[[ EXCERPTED TEXT, beginning ]]
Data Manipulation

Recipes related to filtering or transforming data in arrays and tables.

See Compute Functions for a complete list of all available compute functions

Computing Mean/Min/Max values of an array

Arrow provides compute functions that can be applied to arrays. Those compute functions are exposed through the pyarrow.compute module.

Given an array with 100 numbers, from 0 to 99

print(f"{arr[0]} .. {arr[-1]}")
0 .. 99

We can compute the mean using the pyarrow.compute.mean() function

import pyarrow.compute as pc

mean = pc.mean(arr)
print(mean)
49.5

And the min and max using the pyarrow.compute.min_max() function

import pyarrow.compute as pc

min_max = pc.min_max(arr)
print(min_max)
[('min', 0), ('max', 99)]

Counting Occurrences of Elements

Arrow provides compute functions that can be applied to arrays, those compute functions are exposed through the pyarrow.compute module.

Given an array with all numbers from 0 to 9 repeated 10 times

print(f"LEN: {len(nums_arr)}, MIN/MAX: {nums_arr[0]} .. {nums_arr[-1]}")
LEN: 100, MIN/MAX: 0 .. 9

We can count occurrences of all entries in the array using the pyarrow.compute.value_counts() function

import pyarrow.compute as pc

counts = pc.value_counts(nums_arr)
for pair in counts:
    print(pair)
[('values', 0), ('counts', 10)]
[('values', 1), ('counts', 10)]
[('values', 2), ('counts', 10)]
[('values', 3), ('counts', 10)]
[('values', 4), ('counts', 10)]
[('values', 5), ('counts', 10)]
[('values', 6), ('counts', 10)]
[('values', 7), ('counts', 10)]
[('values', 8), ('counts', 10)]
[('values', 9), ('counts', 10)]

Applying arithmetic functions to arrays.

The compute functions in pyarrow.compute also include common transformations such as arithmetic functions.

Given an array with 100 numbers, from 0 to 99

print(f"{arr[0]} .. {arr[-1]}")
0 .. 99

We can multiply all values by 2 using the pyarrow.compute.multiply() function

import pyarrow.compute as pc

doubles = pc.multiply(arr, 2)
print(f"{doubles[0]} .. {doubles[-1]}")
0 .. 198

Appending tables to an existing table

If you have data split across two different tables, it is possible to concatenate their rows into a single table.

If we have the list of Oscar nominations divided between two different tables:

import pyarrow as pa

oscar_nominations_1 = pa.table([
  ["Meryl Streep", "Katharine Hepburn"],
  [21, 12]
], names=["actor", "nominations"])
[[ EXCERPTED TEXT, end ]]
◆ YOUR GOAL
Use the data manipulation recipes above to answer these short questions.
(a) What mean is printed for the array of 100 numbers from 0 to 99?
(b) Which function is used to count occurrences of all entries in the array?
(c) In the table oscar_nominations_1, how many nominations are listed for Katharine Hepburn?
[[ LISTED RECORDS, beginning ]]
Relaxed structures from a DFT study of these cases:
- Mg (P63/mmc)
- pseudomorphic Mg on V(100)

They can include metastable forms and reference structures, such as a clean host or a free molecule. Learned potentials proposed many of the starting structures, and made any amorphous part.

Whole layers (MgV10, net moment 1 μB), relaxed in r2SCAN+rVV10 with the first 2 atoms held:
11
Lattice="2.9752 0 0 0 2.9752 0 0 0 35.4" pbc="T T F"
V 0 0 2
V 1.488 1.488 3.488
V 2.973 0 4.961
V 1.483 1.488 6.473
V 2.967 0 7.954
V 1.478 1.488 9.438
V 2.966 0 10.914
V 1.482 1.488 12.439
V 0.001 0 13.911
V 1.501 1.488 15.315
Mg 0.013 0 17.292

Whole layers (MgV10), relaxed in PBEsol with the first 2 atoms held:
11
Lattice="2.9587 0 0 0 2.9587 0 0 0 35.2035" pbc="T T F"
V 0 0 1.989
V 1.479 1.479 3.468
V 0 0 4.905
V 1.48 1.479 6.423
V 0.002 0 7.895
V 1.482 1.479 9.377
V 0.002 0 10.837
V 1.482 1.479 12.357
V 0.003 0 13.833
V 1.482 1.479 15.142
Mg 0.003 0 17.124

Whole layers (MgV10), relaxed in rev-vdW-DF2 with the first 2 atoms held:
11
Lattice="2.976 0 0 0 2.976 0 0 0 35.4096" pbc="T T F"
V 0 0 2
V 1.488 1.488 3.489
V 0 0 4.936
V 1.488 1.488 6.462
V 2.976 0 7.941
V 1.488 1.488 9.434
V 0 0 10.902
V 1.488 1.488 12.429
V 0.001 0 13.916
V 1.49 1.488 15.234
Mg 0.002 0 17.227

Whole layers (MgV10, net moment 0.8 μB), relaxed in RPBE with the first 2 atoms held:
11
Lattice="3.0213 0 0 0 3.0213 0 0 0 35.9483" pbc="T T F"
V 0 0 2.031
V 1.511 1.511 3.542
V 0 0 5.018
V 1.51 1.511 6.559
V 0 0 8.063
V 1.511 1.511 9.575
V 0 0 11.068
V 1.51 1.511 12.618
V 3.02 0 14.122
V 1.509 1.511 15.476
Mg 3.02 0 17.492

Whole layers (Mg2V10, net moment 0.9 μB), relaxed in r2SCAN+rVV10 with the first 2 atoms held:
12
Lattice="2.9752 0 0 0 2.9752 0 0 0 35.4" pbc="T T F"
V 0 0 2
V 1.488 1.488 3.488
V 0 0 4.96
V 1.487 1.488 6.473
V 2.975 0 7.955
V 1.488 1.488 9.44
V 0.004 0 10.915
V 1.495 1.488 12.446
V 0.011 0 13.931
V 1.504 1.488 15.3
Mg 0.015 0 17.325
Mg 1.502 1.488 19.656

Whole layers (Mg2V10), relaxed in PBEsol with the first 2 atoms held:
12
Lattice="2.9587 0 0 0 2.9587 0 0 0 35.2035" pbc="T T F"
V 0 0 1.989
V 1.479 1.479 3.468
V 0 0 4.904
V 1.48 1.479 6.424
V 0.002 0 7.895
V 1.484 1.479 9.377
V 0.007 0 10.838
V 1.488 1.479 12.357
V 0.009 2.958 13.843
V 1.489 1.479 15.136
Mg 0.01 0 17.183
Mg 1.491 1.479 19.563

Whole layers (Mg2V10), relaxed in rev-vdW-DF2 with the first 2 atoms held:
12
Lattice="2.976 0 0 0 2.976 0 0 0 35.4096" pbc="T T F"
V 0 0 2
V 1.488 1.488 3.489
V 0.001 0 4.935
V 1.49 1.488 6.462
V 0.003 0 7.942
V 1.492 1.488 9.433
V 0.005 0 10.901
V 1.494 1.488 12.428
V 0.007 0 13.925
V 1.495 1.488 15.226
Mg 0.007 0 17.275
Mg 1.494 1.488 19.67

Whole layers (Mg2V10, net moment 0.8 μB), relaxed in RPBE with the first 2 atoms held:
12
Lattice="3.0213 0 0 0 3.0213 0 0 0 35.9483" pbc="T T F"
V 0 0 2.031
V 1.511 1.511 3.542
V 3.021 0 5.018
V 1.51 1.511 6.56
V 3.02 0 8.063
V 1.508 1.511 9.576
V 3.019 0 11.069
V 1.508 1.511 12.619
V 3.019 0 14.138
V 1.508 1.511 15.46
Mg 3.02 0 17.539
Mg 1.509 1.511 19.935

Whole layers (Mg3V10, net moment 0.8 μB), relaxed in r2SCAN+rVV10 with the first 2 atoms held:
13
Lattice="2.9752 0 0 0 2.9752 0 0 0 35.4" pbc="T T F"
V 0 0 2
V 1.488 1.488 3.488
V 2.974 0 4.961
V 1.484 1.488 6.472
V 2.969 0 7.953
V 1.48 1.488 9.439
V 2.967 0 10.914
V 1.48 1.488 12.443
V 2.969 0 13.931
V 1.484 1.488 15.284
Mg 2.971 0 17.335
Mg 1.484 1.488 19.711
Mg 2.971 0 22.096

Whole layers (Mg3V10), relaxed in PBEsol with the first 2 atoms held:
13
Lattice="2.9587 0 0 0 2.9587 0 0 0 35.2035" pbc="T T F"
V 0 0 1.989
V 1.479 1.479 3.468
V 2.957 0 4.904
V 1.476 1.479 6.422
V 2.953 0 7.893
V 1.473 1.479 9.377
V 2.952 0 10.837
V 1.472 1.479 12.353
V 2.949 0 13.841
V 1.467 1.479 15.129
Mg 2.947 0 17.201
Mg 1.468 1.479 19.615
Mg 2.947 0 22.027

Whole layers (Mg3V10), relaxed in rev-vdW-DF2 with the first 2 atoms held:
13
Lattice="2.976 0 0 0 2.976 0 0 0 35.4096" pbc="T T F"
V 0 0 2.001
V 1.488 1.488 3.489
V 2.974 0 4.935
V 1.483 1.488 6.461
V 2.967 0 7.94
V 1.476 1.488 9.433
V 2.962 0 10.901
V 1.471 1.488 12.425
V 2.957 0 13.923
V 1.467 1.488 15.22
Mg 2.955 0 17.298
Mg 1.467 1.488 19.715
Mg 2.955 0 22.148

Whole layers (Mg3V10, net moment 0.6 μB), relaxed in RPBE with the first 2 atoms held:
13
Lattice="3.0213 0 0 0 3.0213 0 0 0 35.9483" pbc="T T F"
V 0 0 2.031
V 1.511 1.511 3.542
V 0.001 0 5.018
V 1.515 1.511 6.558
V 0.007 0 8.061
V 1.52 1.511 9.576
V 0.01 0 11.068
V 1.52 1.511 12.615
V 0.009 0 14.136
V 1.519 1.511 15.45
Mg 0.01 0 17.569
Mg 1.521 1.511 20.013
Mg 0.011 0 22.462

Whole layers (MgV10, net moment 3.2 μB), relaxed in r2SCAN+rVV10 with the first 2 atoms held:
11
Lattice="2.9752 0 0 0 2.9752 0 0 0 35.4" pbc="T T F"
V 0 0 2
V 1.488 1.488 3.488
V 0 0 4.96
V 1.488 1.488 6.479
V 0.001 0 7.949
V 1.49 1.488 9.416
V 0.005 0 10.944
V 1.494 1.488 12.429
V 0.01 0 13.786
Mg 1.498 1.488 15.824
V 0.01 0 17.878

Whole layers (MgV10, net moment 2.4 μB), relaxed in PBEsol with the first 2 atoms held:
11
Lattice="2.9587 0 0 0 2.9587 0 0 0 35.2035" pbc="T T F"
V 0 0 1.989
V 1.479 1.479 3.468
V 2.957 0 4.899
V 1.475 1.479 6.424
V 2.951 0 7.894
V 1.469 1.479 9.344
V 2.946 0 10.864
V 1.466 1.479 12.353
V 2.944 0 13.637
Mg 1.465 1.479 15.68
V 2.945 0 17.687

Whole layers (MgV10, net moment 2.5 μB), relaxed in rev-vdW-DF2 with the first 2 atoms held:
11
Lattice="2.976 0 0 0 2.976 0 0 0 35.4096" pbc="T T F"
V 0 0 2
V 1.488 1.488 3.489
V 2.975 0 4.93
V 1.486 1.488 6.463
V 2.973 0 7.942
V 1.485 1.488 9.401
V 2.973 0 10.928
V 1.486 1.488 12.428
V 2.974 0 13.72
Mg 1.486 1.488 15.771
V 2.974 0 17.803

Whole layers (MgV10, net moment 3 μB), relaxed in RPBE with the first 2 atoms held:
11
Lattice="3.0213 0 0 0 3.0213 0 0 0 35.9483" pbc="T T F"
V 0 0 2.031
V 1.511 1.511 3.542
V 3.02 0 5.013
V 1.507 1.511 6.562
V 3.015 0 8.06
V 1.502 1.511 9.546
V 3.012 0 11.095
V 1.501 1.511 12.613
V 3.012 0 13.934
Mg 1.5 1.511 16.027
V 3.011 0 18.107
[[ LISTED RECORDS, end ]]
◆ ANSWER TO THE PROBLEM
(a) 49.5
(b) pyarrow.compute.value_counts()
(c) 12